TASK DESCRIPTION:
Use the text on the Coppedè district to answer these.
1. In which neighborhood of Rome is Coppedè found?
2. How many villas and how many buildings make it up?
3. Around which square does it develop?

PROVIDED TEXT:
Coppedè District: A drift between dream and reality

If you thought that Rome was just ancient ruins, baroque churches and fountains, and alleys paved with cobblestones (the bane of the Romans), get ready to think again. In the heart of the Trieste neighborhood hides an architectural gem that seems to have come straight out of a storybook: the Coppedè neighborhood. You are in front of a true dreamlike microcosm. Walk through it with eyes full of wonder and feet firmly on the ground, because at times you will feel like you are flying, like in a surreal Chagall painting.

The address of wonders

The pride of the Trieste neighborhood, Coppedè is a fascinating corner of the Eternal City. Here, Art Nouveau winks at Gothic, Renaissance and Baroque, creating a mysterious and playful atmosphere, which it shares with the nearby Villa Torlonia. Composed of 17 villas and 26 buildings, it is not really a neighborhood, but rather a block. Located between Via Tagliamento, Via Clitunno, Via Serchio, Via Ombrone and Via Arno, it develops around Piazza Mincio, from which elegant streets branch out in a radial pattern. Walking among arches, towers and wrought iron decorations, the first question that comes to mind is who could have imagined this corner of the world. It’s time to tell you how it happened.

Who was Coppedè?

MATERIAL PROVIDED:
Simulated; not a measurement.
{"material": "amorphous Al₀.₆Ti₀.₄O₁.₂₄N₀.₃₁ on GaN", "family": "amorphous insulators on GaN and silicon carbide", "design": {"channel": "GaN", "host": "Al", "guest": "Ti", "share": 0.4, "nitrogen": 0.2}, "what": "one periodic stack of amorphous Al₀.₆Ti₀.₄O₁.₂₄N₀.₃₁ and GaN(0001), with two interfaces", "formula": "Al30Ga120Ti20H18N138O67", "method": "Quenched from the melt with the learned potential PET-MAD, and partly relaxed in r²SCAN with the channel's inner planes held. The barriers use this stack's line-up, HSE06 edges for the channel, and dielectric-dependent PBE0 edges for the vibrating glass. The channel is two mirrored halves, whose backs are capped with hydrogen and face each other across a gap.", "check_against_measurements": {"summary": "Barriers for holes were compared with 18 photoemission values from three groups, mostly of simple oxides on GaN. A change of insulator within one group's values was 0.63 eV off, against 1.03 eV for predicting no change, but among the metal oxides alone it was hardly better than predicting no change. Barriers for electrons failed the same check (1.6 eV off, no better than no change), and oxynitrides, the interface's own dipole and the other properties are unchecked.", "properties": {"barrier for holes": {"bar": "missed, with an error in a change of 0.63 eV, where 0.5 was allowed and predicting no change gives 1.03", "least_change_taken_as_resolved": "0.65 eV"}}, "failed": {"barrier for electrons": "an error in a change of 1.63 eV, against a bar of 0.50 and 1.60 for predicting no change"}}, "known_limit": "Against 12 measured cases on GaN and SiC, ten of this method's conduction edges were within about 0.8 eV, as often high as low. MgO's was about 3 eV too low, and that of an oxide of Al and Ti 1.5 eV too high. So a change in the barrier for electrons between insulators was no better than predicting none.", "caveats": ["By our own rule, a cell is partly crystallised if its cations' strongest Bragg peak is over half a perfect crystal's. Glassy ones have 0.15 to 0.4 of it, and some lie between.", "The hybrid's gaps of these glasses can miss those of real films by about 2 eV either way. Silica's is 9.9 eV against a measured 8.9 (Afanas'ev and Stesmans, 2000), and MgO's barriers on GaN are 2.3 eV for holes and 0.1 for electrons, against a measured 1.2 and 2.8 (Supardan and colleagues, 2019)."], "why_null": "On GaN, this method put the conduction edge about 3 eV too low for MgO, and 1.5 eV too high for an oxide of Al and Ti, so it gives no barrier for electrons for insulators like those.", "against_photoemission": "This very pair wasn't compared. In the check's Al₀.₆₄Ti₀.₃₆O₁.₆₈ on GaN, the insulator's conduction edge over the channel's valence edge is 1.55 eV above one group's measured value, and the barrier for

==

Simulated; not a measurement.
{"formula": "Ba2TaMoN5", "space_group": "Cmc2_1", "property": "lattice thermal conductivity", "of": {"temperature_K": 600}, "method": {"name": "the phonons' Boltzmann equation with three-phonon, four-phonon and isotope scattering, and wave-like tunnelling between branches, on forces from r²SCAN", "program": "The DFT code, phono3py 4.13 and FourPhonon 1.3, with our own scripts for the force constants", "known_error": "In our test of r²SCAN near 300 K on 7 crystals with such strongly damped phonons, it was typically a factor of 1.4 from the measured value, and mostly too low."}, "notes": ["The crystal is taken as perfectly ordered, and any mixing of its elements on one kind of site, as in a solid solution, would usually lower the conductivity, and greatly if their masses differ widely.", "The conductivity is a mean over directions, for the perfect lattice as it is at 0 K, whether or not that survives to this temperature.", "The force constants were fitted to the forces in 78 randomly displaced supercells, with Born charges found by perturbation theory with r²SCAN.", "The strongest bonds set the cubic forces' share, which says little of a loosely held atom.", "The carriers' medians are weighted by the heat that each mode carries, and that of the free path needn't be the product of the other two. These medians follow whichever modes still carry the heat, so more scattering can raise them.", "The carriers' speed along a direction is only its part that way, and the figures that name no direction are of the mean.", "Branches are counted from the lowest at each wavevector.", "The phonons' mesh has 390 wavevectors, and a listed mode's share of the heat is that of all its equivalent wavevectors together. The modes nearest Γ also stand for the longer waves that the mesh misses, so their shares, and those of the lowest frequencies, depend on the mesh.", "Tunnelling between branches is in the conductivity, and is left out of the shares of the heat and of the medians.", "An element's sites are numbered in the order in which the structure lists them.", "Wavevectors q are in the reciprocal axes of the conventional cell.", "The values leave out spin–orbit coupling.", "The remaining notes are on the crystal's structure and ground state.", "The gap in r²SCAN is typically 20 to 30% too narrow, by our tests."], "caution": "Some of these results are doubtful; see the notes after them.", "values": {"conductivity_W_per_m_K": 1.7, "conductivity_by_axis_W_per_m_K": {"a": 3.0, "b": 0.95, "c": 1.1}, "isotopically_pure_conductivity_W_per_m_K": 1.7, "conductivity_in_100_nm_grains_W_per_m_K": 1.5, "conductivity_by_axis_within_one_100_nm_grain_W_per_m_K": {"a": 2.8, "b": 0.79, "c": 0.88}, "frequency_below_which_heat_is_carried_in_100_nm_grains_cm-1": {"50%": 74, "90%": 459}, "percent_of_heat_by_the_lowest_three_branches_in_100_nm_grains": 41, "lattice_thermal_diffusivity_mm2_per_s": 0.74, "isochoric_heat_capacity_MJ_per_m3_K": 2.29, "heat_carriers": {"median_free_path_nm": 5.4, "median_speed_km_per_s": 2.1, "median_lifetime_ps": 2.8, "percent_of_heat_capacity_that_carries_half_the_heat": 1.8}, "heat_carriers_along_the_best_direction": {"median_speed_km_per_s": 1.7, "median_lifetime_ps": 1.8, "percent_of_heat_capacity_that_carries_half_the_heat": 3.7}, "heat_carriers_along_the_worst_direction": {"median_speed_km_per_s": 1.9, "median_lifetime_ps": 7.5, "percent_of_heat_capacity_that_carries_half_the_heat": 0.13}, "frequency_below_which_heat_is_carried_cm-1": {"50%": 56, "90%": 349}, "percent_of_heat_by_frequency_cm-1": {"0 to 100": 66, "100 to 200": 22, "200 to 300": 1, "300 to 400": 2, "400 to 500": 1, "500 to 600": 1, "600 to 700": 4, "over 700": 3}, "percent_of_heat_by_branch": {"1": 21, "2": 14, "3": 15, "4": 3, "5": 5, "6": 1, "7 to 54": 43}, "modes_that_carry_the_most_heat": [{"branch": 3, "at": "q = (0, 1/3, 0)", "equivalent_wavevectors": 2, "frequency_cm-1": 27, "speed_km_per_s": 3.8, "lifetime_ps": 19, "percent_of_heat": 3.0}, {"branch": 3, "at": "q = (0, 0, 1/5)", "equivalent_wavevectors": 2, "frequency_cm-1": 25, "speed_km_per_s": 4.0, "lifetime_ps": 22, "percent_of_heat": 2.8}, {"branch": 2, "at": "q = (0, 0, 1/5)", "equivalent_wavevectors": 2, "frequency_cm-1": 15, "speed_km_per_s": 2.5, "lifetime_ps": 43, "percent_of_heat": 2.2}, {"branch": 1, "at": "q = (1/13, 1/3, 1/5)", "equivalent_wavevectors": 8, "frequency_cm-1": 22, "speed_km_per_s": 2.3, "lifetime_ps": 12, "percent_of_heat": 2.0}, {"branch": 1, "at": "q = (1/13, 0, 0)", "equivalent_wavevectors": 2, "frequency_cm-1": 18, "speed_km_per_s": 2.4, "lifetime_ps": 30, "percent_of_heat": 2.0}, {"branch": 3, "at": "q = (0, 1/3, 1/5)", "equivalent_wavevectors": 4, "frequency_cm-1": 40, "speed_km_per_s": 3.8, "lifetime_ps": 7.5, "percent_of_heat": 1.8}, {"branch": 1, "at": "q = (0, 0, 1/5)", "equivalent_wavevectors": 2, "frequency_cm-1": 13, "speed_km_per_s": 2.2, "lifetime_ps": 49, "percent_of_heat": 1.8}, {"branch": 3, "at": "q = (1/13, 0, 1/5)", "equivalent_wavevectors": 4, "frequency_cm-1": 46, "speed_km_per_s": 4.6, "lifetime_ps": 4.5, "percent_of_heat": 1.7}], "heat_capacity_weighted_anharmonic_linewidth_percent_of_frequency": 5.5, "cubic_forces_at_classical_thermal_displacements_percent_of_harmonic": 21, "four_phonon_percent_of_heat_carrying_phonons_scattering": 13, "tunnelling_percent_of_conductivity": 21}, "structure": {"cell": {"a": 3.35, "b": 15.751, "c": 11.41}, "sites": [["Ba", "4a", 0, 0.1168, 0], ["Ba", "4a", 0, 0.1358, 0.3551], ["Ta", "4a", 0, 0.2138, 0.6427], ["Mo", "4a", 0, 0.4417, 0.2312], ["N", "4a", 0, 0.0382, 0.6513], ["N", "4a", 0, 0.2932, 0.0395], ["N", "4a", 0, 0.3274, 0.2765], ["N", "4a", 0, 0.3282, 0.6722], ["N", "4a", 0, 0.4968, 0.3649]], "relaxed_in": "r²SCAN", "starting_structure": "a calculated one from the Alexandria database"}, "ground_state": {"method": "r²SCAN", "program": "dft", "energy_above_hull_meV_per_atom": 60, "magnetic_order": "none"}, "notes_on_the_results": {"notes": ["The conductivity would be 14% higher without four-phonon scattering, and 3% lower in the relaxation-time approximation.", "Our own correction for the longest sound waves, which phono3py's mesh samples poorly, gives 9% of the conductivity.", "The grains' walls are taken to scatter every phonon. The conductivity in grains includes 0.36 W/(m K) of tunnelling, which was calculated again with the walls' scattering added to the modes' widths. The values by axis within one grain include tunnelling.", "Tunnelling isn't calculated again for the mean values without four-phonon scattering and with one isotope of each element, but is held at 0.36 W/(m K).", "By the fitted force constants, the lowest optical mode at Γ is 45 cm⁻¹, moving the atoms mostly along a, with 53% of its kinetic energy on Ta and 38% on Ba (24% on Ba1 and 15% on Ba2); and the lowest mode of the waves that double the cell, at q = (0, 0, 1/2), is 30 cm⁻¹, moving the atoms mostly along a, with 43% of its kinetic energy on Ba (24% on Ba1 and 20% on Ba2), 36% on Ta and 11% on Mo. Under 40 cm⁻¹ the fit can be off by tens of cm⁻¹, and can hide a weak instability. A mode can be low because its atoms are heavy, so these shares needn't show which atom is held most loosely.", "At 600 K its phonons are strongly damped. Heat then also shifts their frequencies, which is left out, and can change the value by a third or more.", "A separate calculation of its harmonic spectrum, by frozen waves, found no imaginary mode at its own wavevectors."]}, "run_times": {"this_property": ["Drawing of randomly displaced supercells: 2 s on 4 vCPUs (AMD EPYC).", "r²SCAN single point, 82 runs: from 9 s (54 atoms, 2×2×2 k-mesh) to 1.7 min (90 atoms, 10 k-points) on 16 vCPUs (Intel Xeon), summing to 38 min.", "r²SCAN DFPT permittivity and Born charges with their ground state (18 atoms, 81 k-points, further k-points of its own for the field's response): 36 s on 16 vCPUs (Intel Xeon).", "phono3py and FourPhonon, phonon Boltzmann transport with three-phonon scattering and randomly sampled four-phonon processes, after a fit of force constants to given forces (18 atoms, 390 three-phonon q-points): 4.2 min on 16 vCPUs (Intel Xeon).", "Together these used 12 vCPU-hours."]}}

* * *

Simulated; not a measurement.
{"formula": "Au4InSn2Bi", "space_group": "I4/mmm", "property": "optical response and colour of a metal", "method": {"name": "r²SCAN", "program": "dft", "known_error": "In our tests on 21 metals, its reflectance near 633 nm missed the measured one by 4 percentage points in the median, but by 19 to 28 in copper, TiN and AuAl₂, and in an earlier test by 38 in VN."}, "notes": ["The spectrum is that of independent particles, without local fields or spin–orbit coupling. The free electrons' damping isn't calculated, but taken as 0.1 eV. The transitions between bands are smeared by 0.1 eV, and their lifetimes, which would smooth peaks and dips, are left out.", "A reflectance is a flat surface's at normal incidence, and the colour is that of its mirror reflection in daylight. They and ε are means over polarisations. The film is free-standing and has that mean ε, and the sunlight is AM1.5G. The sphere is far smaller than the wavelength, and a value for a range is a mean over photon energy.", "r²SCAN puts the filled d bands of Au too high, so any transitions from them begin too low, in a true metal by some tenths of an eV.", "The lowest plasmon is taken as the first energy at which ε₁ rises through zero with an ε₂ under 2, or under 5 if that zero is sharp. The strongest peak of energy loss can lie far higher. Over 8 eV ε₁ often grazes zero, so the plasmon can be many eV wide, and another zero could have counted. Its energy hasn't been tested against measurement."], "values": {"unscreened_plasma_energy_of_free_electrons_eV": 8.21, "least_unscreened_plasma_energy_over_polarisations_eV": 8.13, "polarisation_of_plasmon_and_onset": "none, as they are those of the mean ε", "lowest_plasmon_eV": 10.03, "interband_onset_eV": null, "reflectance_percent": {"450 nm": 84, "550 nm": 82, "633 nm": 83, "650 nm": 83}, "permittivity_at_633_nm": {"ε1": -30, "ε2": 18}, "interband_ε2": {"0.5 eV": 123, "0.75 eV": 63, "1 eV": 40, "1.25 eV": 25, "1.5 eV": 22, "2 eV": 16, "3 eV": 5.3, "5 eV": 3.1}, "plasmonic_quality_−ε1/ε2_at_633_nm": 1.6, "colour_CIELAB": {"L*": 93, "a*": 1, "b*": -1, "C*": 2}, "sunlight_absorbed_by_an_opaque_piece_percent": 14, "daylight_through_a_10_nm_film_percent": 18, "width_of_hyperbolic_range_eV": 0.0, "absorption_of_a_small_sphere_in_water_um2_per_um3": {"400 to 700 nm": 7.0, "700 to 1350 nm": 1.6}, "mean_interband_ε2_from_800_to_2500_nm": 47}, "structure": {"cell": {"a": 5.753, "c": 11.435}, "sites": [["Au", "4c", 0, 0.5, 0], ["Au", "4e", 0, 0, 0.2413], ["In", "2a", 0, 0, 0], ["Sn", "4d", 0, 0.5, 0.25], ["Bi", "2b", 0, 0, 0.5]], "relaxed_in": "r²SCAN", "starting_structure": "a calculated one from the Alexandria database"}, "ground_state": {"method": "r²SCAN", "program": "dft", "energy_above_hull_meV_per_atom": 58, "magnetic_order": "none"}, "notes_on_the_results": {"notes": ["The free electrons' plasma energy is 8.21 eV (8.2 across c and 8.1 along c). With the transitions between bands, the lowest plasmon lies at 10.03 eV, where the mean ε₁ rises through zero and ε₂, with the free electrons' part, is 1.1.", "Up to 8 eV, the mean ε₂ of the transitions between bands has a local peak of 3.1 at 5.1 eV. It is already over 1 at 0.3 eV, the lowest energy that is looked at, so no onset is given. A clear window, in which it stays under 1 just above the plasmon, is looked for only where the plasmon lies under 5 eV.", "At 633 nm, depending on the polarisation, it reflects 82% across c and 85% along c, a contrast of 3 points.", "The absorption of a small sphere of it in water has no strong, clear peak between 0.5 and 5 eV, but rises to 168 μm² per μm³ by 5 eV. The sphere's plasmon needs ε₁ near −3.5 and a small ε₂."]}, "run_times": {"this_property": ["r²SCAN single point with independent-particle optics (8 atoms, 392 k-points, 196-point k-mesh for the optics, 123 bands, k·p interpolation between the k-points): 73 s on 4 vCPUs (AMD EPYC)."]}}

SOLVED PROBLEM:
1. The Trieste neighborhood
2. 17 villas and 26 buildings
3. Piazza Mincio